Regents Of The University Of Michigan - Ann Arbor, Ann Arbor MI

Investigators

Abstract

Complex Analysis and Geometry The research proposed deals with several areas on the interface of complex analysis and algebraic or symplectic geometry. The main project outlined seeks to develop a Delzant theory to classify completely integrable systems on compact manifolds with real algebraic type singularities of their action variables. These are meant to include the systems arising from spherical varieties (Gelfand-Cetlin examples) and those from quiver varieties at a minimum. The key tool would be Bohr-Sommerfeld level sets and their interplay with the geometry of the moment map in Hamiltonian dynamics. Other topics to be treated include regularity of exterior Monge-Ampere solutions and their relation to pluripotential theory; asymptotic geometry at infinity of complex manifolds, and renormalized Chern classes on them; some cases of the Hodge conjecture related to special Hodge-classes on higher dimensional complex manifolds derived from K3 surfaces, and the algebraicization of certain Grauert tubes.

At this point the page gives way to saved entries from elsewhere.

O 4.058 11.359 4.29
O 7.806 2.578 4.414
O 4.078 5.75 4.414
O 0.351 8.923 4.414
O 9.48 12.096 4.414
Si 9.097 1.72 4.835
Si 1.648 8.065 4.844
Si 10.779 11.241 4.849
O 10.413 2.658 4.866
Si 5.383 4.886 4.854
O 6.674 5.857 4.862
O 2.953 9.019 4.867
O -0.773 12.196 4.866
O 5.268 0.65 5.831
O 1.538 3.833 5.83
O 10.665 6.973 5.841
O 6.946 10.179 5.829
O 8.823 1.085 6.29
O 5.253 4.248 6.331
O 1.427 7.482 6.332
O 10.587 10.699 6.359
Si 4.719 0.383 7.321
O 0.244 2.12 7.295
Si 0.995 3.559 7.319
Si 10.134 6.703 7.347
O 5.636 8.47 7.286
Si 6.387 9.896 7.315
O 1.916 11.644 7.321
O 9.47 5.248 7.422
O 10.945 0.583 7.749
Si 9.468 1.27 7.75
O 3.675 1.54 7.732
O 9.103 7.89 7.727
O 5.342 11.051 7.736
Si 5.862 4.437 7.829
O -0.058 4.696 7.766
O 3.527 6.99 7.849
Si 2.06 7.642 7.811
O -0.212 10.209 7.945
Si -1.69 10.839 7.862
O 7.329 3.805 8.006
O 9.693 2.823 8.11
Si 12.41 1.014 8.223
O 5.911 6.012 8.166
O 2.181 9.194 8.237
Si 5.04 7.341 8.266
Si 1.314 10.542 8.326
O -1.586 12.397 8.334
O 5.928 0.416 8.388
O 2.204 3.582 8.383
O 11.38 6.818 8.386
O 7.592 9.916 8.387
Si 8.807 4.279 8.586
O 8.54 0.507 8.822
Si 3.529 2.753 8.787
O 4.827 3.69 8.828
Si -0.204 5.934 8.799
O 1.115 6.847 8.843
Si 8.903 9.073 8.797
Si 5.182 12.259 8.794
O 10.184 10.05 8.856
F 8.2 5.664 9.545
F 12.231 1.731 9.662
F 5.077 7.896 9.739
Ni 10.642 3.275 9.813
F 1.395 11.106 9.792
F 3.307 2.17 10.228
F 8.704 8.503 10.244
F 4.982 11.682 10.238
F -0.384 5.349 10.254
Ni 9.007 4.368 10.813

A slab (F8H8Ni2O56Si32, net moment 2 μB), relaxed in r2SCAN+rVV10 with the first 40 atoms held:
106
Lattice="12.8567 0 0 -2.0524 12.6918 0 0 0 26.7" pbc="T T F"
H 7.08 2.814 2
H 3.353 5.987 2
H -0.375 9.16 2
H 8.755 12.333 2
H 1.73 0.184 2.474
H 10.859 3.357 2.474
H 7.132 6.53 2.474
H 3.405 9.703 2.474
O 5.86 1.102 3.332
O 2.133 4.275 3.332
O 11.262 7.448 3.332
O 7.535 10.621 3.332
Si 6.589 2.542 3.355
Si 2.862 5.715 3.355
Si -0.866 8.888 3.355
Si 8.264 12.061 3.355
Si 2.254 0.294 3.843
O 9.267 0.518 3.774
Si 11.383 3.467 3.843
O 5.539 3.691 3.774
Si 7.656 6.64 3.843
O 1.812 6.864 3.774
Si 3.929 9.813 3.843
O 10.941 10.037 3.774
O 0 2.816 3.898
O 9.129 5.989 3.898
O 5.402 9.162 3.898
O 1.675 12.335 3.898
Si 5.232 0.017 4.345
O 2.383 1.84 4.29
Si 1.505 3.19 4.345
O 11.512 5.013 4.29
Si 10.634 6.363 4.345
O 7.785 8.186 4.29
Si 6.907 9.536 4.345
O 4.058 11.359 4.29
O 7.806 2.578 4.414
O 4.078 5.75 4.414
O 0.351 8.923 4.414
O 9.48 12.096 4.414
Si 9.103 1.72 4.844
Si 5.375 4.891 4.848
Si 1.649 8.065 4.846
Si 10.779 11.238 4.846
O 10.408 2.671 4.868
O 6.679 5.847 4.866
O 2.954 9.021 4.866
O -0.772 12.191 4.865
O 5.266 0.669 5.821
O 1.541 3.82 5.832
O 10.652 6.989 5.834
O 6.936 10.161 5.838
O 8.894 1.128 6.334
O 5.175 4.297 6.336
O 1.46 7.468 6.33
O 10.575 10.65 6.332
Si 4.798 0.357 7.331
O 0.358 2.015 7.291
Si 1.023 3.486 7.324
O 9.412 5.232 7.316
Si 10.121 6.69 7.331
Si 6.444 9.843 7.337
O 5.766 8.385 7.359
O 2.113 11.566 7.352
O -0.089 10.165 7.739
O 11.051 0.63 7.786
Si 9.568 1.256 7.797
O 3.707 1.441 7.803
O 7.281 3.757 7.847
Si 5.806 4.409 7.822
O -0.056 4.597 7.774
O 3.579 6.944 7.837
Si 2.092 7.576 7.815
O 9.057 7.819 7.771
Si -1.595 10.738 7.796
O 5.366 10.947 7.807
O 6.08 0.461 8.311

Philosophically, the first project is based on an idea going back to the beginning of quantum mechanics: the Bohr-Sommerfeld levels of a mechanical system, the set of configurations of a classical mechanical system which would contribute significantly to a quantum mechanical understanding of the system, as in, e.g., spectral lines of atoms. There was a later dual description of mechanics in terms of wave functions, and relating the two has been a source of great insight in physics and mathematics. What we suspect we have found, and are trying to prove, is that this Bohr-Sommerfeld correspondence underlies certain classification questions in classical mechanical systems: how many integrable systems are there? The Bohr-Sommerfeld levels are related directly to classical loci on the underlying space of the mechanical system, while the corresponding wave functions allow one to read off the algebraic geometry of the system. The main problem proposed is to make this "correspondence" rigorous, to the point where the systems can be classified by the combinatorial relations among the Bohr-Sommerfeld loci, and some global algebraic geometric data.